— WHAT IS NEEDED —
Within the listing that follows, how many lines contain the word "passed"? Only the number is wanted.

***

Calculated properties

[BEEF-vdW] TiCuSb in I4/mmm: density of states within about 0.4 eV of the Fermi level = 0.667 states/eV per atom
[r2SCAN meta-GGA] Ti4Ag3 in I4/mmm, No. 139: density of states within about 0.4 eV of the Fermi level = 0.603 states/eV per atom
[HISS] HfCo6Ge4Si2 in P312, No. 149, Pb substituting for Ge (site 1 of 3), sublattice concentration 1/12 (remark: doubtful: the cells may differ in a second way, such as a distortion that only some of them made, so their differences needn't come from the stated change): density of states within about 0.4 eV of the Fermi level = 0.281 states/eV per atom
[r2SCAN meta-GGA] Hf4Zr3CN6 in Cm, No. 8, O substituting for N (site 6 of 6), sublattice concentration 1/18: density of states within about 0.4 eV of the Fermi level = 0.297 states/eV per atom
[HSE06 hybrid DFT] Sc2PdGa3 in P6_3/mmc, No. 194, neutral Ga vacancy, 36-atom supercell: density of states within about 0.4 eV of the Fermi level = 0.565 states/eV per atom
[DFT (PBEsol)] Mg2ScTi3S8 in R-3m, No. 166, N substituting for S (next to 1 Mg and 3 Ti), sublattice concentration 1/16 (remark: doubtful: the average over energy may be far from the value at the Fermi level itself, and can even change the other way): density of states within about 0.4 eV of the Fermi level = 0.577 states/eV per atom
[r2SCAN meta-GGA] MoPd2Au2 in P-3m1, neutral O interstitial, 35-atom cell: density of states within about 0.4 eV of the Fermi level = 0.649 states/eV per atom
[r2SCAN meta-GGA] D03 Fe3Ga, Ge substituting for Fe (next to 8 Fe), doped with 8.33% germanium: density of states within about 0.4 eV of the Fermi level = 0.790 states/eV per atom, spin polarisation near the Fermi level = -55.87 %, net spin moment of the cell = 27.17 μB, largest spin moment on one atom = 2.716 μB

DFT results

Compound & Space group & System & Functional & Remark & Result \\
\hline
LaGaTeSe & No. 6 & superlattice, 2/2 stacking & DFT-r2SCAN & - & hole effective mass m$_h$* harmonically averaged over directions 0.366 m₀; 50th-percentile optical transition energy 3.674 eV \\
wurtzite MgS & - & - & GLLB-SC & - & hole effective mass m$_h$* harmonically averaged over directions 0.846 m₀ \\
K$_2$Na$_2$PoTe & No. 99 & superlattice, 1/1 stacking & DFT-r2SCAN & doubtful & hole effective mass m$_h$* harmonically averaged over directions 0.706 m₀ \\
NaLiSc2S4 & P3m1 & 3 + 3 superlattice & mBJ & - & hole effective mass m$_h$* harmonically averaged over directions 0.666 m₀; 50th-percentile optical transition energy 5.627 eV \\
GaVO$_4$ & No. 82 & - & DFT-PBEsol & doubtful & hole effective mass m$_h$* harmonically averaged over directions 4.447 m₀ \\
BaSrOTe & No. 28 & superlattice, 2/2 stacking & DFT-HSE06 & - & hole effective mass m$_h$* harmonically averaged over directions 0.544 m₀ \\
Ba$_3$STe$_2$ & No. 164 & - & DFT-PBEsol & - & hole effective mass m$_h$* harmonically averaged over directions 0.412 m₀ \\
AgAlS2 & P3m1 & - & DFT-HSE06 & - & hole effective mass m$_h$* harmonically averaged over directions 0.668 m₀ \\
Calculated properties

a mean-field microkinetic model on r2SCAN+rVV10//rev-vdW-DF2 (worse than guessing on published processes) run on thermal ALD of Rh on Rh(211) from [RhCl(CO)2]2, then CH3OH, doses: 10 Pa for 2 s then 100 Pa for 10 s, with 5 s purges (remark: this model missed its lab check; every site acts as a step edge in the model; the model has no sink for the precursor's carbon, so any that stays limits growth; the slab's lower magnetic state isn't used; unlimited, CVD-like growth from an endless supply of gas, with solid C favoured) finished: net Rh gain per ALD cycle at a substrate temperature of 400 °C = 710 atoms/nm²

First-principles data

Crystal & Space group & System & Method & Result \\
\hline
BiFe$_{2}$Li$_{3}$O$_{6}$ & No. 12 & - & PBE+U & volume per atom 11.1 A^3/atom \\
Co$_{6}$FeMn & No. 123 & - & MEAM (force field) & volume per atom 11.2 A^3/atom \\
C$_{7}$Si & No. 215 & +1.6% equibiaxial strain in (001) & GFN1-xTB (tight binding) & lowest zone-center optical phonon frequency (negative if imaginary) 487.4 cm⁻¹ \\
Si3Ge & P-4m2 & - & r2SCAN meta-GGA & G$_{Hill}$ 65.48 GPa; Hill-averaged Young's modulus 158.8 GPa; C$_{11}$ 188.0 GPa; C$_{12}$ 30.22 GPa; C$_{13}$ 58.56 GPa \\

First-principles data

formula	symmetry	system	experiment	theory	remark	net magnetization [μ_B/atom]
CoNiAg4	P4/mmm	-	-	TM	-	0.33
CoPdNi4	P3m1	-	-	WC	-	0.76
FeCo5	P-62m	-	-	PBEsol+SOC	-	1.69
NiSbO2	C2221	-	-	DFT (LDA)	-	0.25
Cr2IrAu5	I4/mmm	-	-	WC	-	0.99
PrAlSe2	Pm	in the unit cell of PrGaSe2	-	DFT-r2SCAN	-	0.52
ErInCu4	F-43m	-	-	PBEsol+SOC	-	0.42
γ′-Ni3Al	Pm-3m	+1.6% biaxial strain in the (001) plane, other dimensions held	unstrained Ni3Al (Pm-3m): net moment = 0.0563 μB/atom (at a low temperature)	DFT-r2SCAN	-	0.23
PtNi	R-3m	-	Ni0.5Pt0.5 (alloy, Fm-3m): saturation moment per atom = 0.22 μB (average moment per atom)	PBEsol+SOC	-	0.49
Rb2MnI4	I4/mmm	-	-	HISS	-	0.00
HfNiZn2	F-43m	in the unit cell of HfPdZn2	-	DFT-r2SCAN	-	0.00
Sn2MnO4	P42/mbc	-	-	DFT-r2SCAN	not the ground state	0.43
Mn2Ge	P63/mmc	[0001], [11-20] shear strain component = +1.5%	-	DFT-PBEsol	-	1.35
IrCo7	Fm-3m	in the unit cell of IrRh7	-	optB86b-vdW	-	1.68
NaFe2BiO6	R3	-	-	DFT-HSE06	-	0.80
Ag2NiGeS4	I-4	-	-	DFT-r2SCAN	-	0.25
MnCo2AuN	P4/mmm	on the lattice of MnCo2CuN	-	DFT-HSE06	-	1.48
Fe8B3C	P422	-	-	DFT-r2SCAN	-	1.53
Li3CoO4	Cmmm	-	-	DFT (LDA)	not the ground state	0.24
Cs2MoOF5	I4mm	-3.6% biaxial strain in the (001) plane	-	r2SCAN+SOC	-	0.11
CuAgCoBr4	I-4	-	-	PBEsol+SOC	-	0.43
Zr2VAl3	R-3m	-	-	HSE12s	-	0.31
HfZr2VN4	Pmmm	-	-	DFT-PBEsol	-	0.13
TiNbO4	I-4m2	-	-	DFT-PBEsol	-	0.10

DFT results

compound	space group	case	theory	result
ordered Hf0.5Zr0.5N	P4/mmm	(001) biaxial strain, ε_∥ = +1%	PBEsol	electronic density of states near the Fermi level (within about 0.4 eV) 0.307 states/eV per atom
SiGe2N4	P21/m	-	PBEsol	average electron effective mass 0.34 m0
ordered AlAs0.25Sb0.75	R3m	(11-20) surface plane, slab thickness = 6.4 Å	r²SCAN	avg. NN distance r_NN 2.577 Å; slab thickness between the outermost nuclei 4.921 Å; separation of the closest pair of atoms 2.418 Å
ordered Hf0.5Ti0.5Cl4	P2	-	r²SCAN+rVV10	volume per atom 25.7 Å³/atom
CsCl-type RhIn	Pm-3m	(110) surface, 11.3 Å film	PBEsol	surface energy 1.25 J m⁻²
LuCl3	C2/m	-	r²SCAN	mean clamped-ion dielectric constant 2.869
TaSe2	-	sheet	revPBE	workfunction 4.55 eV
HfNbO4	Pmmn	(010) surface plane, slab thickness = 3.6 Å	r²SCAN	workfunction 3.29 eV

AlNi6Te2 [No. 8] by GAM -> density of states within about 0.4 eV of the Fermi level 0.750 states/eV per atom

Calculated properties

| Compound | Theory | Calculated lowest direct bandgap [eV] | Calculated electronic band gap Eg with SOC included [eV] | Density ρ [g/cm3] | Energy above the convex hull of competing phases [meV atom⁻¹] | experiment |
|---|---|---|---|---|---|---|
| 3R-AgO2Sc | HSE06 | 4.16 | 3.53 | 5.54 | -28 | optical gap 3.8 eV (powder, diffuse reflectance) |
First-principles data

## bare Mo(110) surface, C atom (bonded to H, N and C, and to Mo of the surface; one of 2 alike) of intact adsorbed imidazole, coverage 0.89 × 10¹⁴ cm⁻²
r2SCAN ΔSCF on r2SCAN+rVV10 geometries results
remark: its lab check passed, but had no case like this
carbon 1s electron binding energy below the Fermi level after calibration against a single experimental peak: 284.67 eV

## bare AlN(101̄0) surface, C atom (in CF; bonded to F, and to N and Al of the surface) of reacted CF2 (split into CF (on Al and N) and F (on Al)), coverage 1.08 × 10¹⁴ cm⁻²
r2SCAN ΔSCF on r2SCAN+rVV10 geometries results
remark: its lab check passed, but had no case like this; other products may be lower; less sure, as electrons probably drifted into a level that the hole pulls down
C 1s core-level binding energy (CLBE, from the surface's pre-adsorption vacuum level, aligned to one measured peak): 291.89 eV

## α-cristobalite SiO₂(101) surface with 4.9 single silanol groups per nm², C atom (in C4H13HfN2O; bonded to 3 H and N; C-N 1.47 Å; one of 3 alike) of the adsorbed product of the step O-Hf(C5H5)(NMe2)2* + H2O → O-Hf(NMe2)2(OH)* + CpH (earlier: HfCp(NMe2)3 binds at O-H and loses NMe2 as HNMe2), coverage 0.61 × 10¹⁴ cm⁻²
r2SCAN ΔSCF on r2SCAN+rVV10 geometries results
remark: its lab check passed, but had no case like this; the product may have lower forms
C 1s core-level binding energy (CLBE, from the surface's pre-adsorption vacuum level, aligned to one measured peak): 290.99 eV

## bare NiAl(110) surface, C atom (bonded to 3 H and Si; one of 3 alike) of intact adsorbed SiHMe3, coverage 1.08 × 10¹⁴ cm⁻²
RPBE ΔSCF on r2SCAN+rVV10 geometries results
remark: its lab check passed, but had no case like this; the hole is probably overscreened in this small cell
carbon 1s electron binding energy below the Fermi level after calibration against a single experimental peak: 284.51 eV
Calculations on lithium orthoniobate [Pmn2_1, no. 31] with G0W0 from r2SCAN, before the exciton yield a one-shot GW bandgap before subtracting the exciton binding energy of 8.15 eV.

Computed values

Within r2SCAN+rVV10, monoclinic TaVMoO8 (space group Cm) (remark: doubtful: it includes the strain energy of another functional's geometry) is found to have an E_form of -2.51 eV per atom.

dissociation of adsorbed BHI₂ into adsorbed BHI and I on Mo(321) by rev-vdW-DF2 (remark: this method missed its lab check; no saddle, as the path falls straight to the products; further bonds break past the saddle) => energy of the proposed path's top above the adsorbed reactant 0.01 eV, energy of the proposed path's top relative to the gas-phase reactant -1.39 eV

***

— OUTPUT OF THE EXERCISE —
4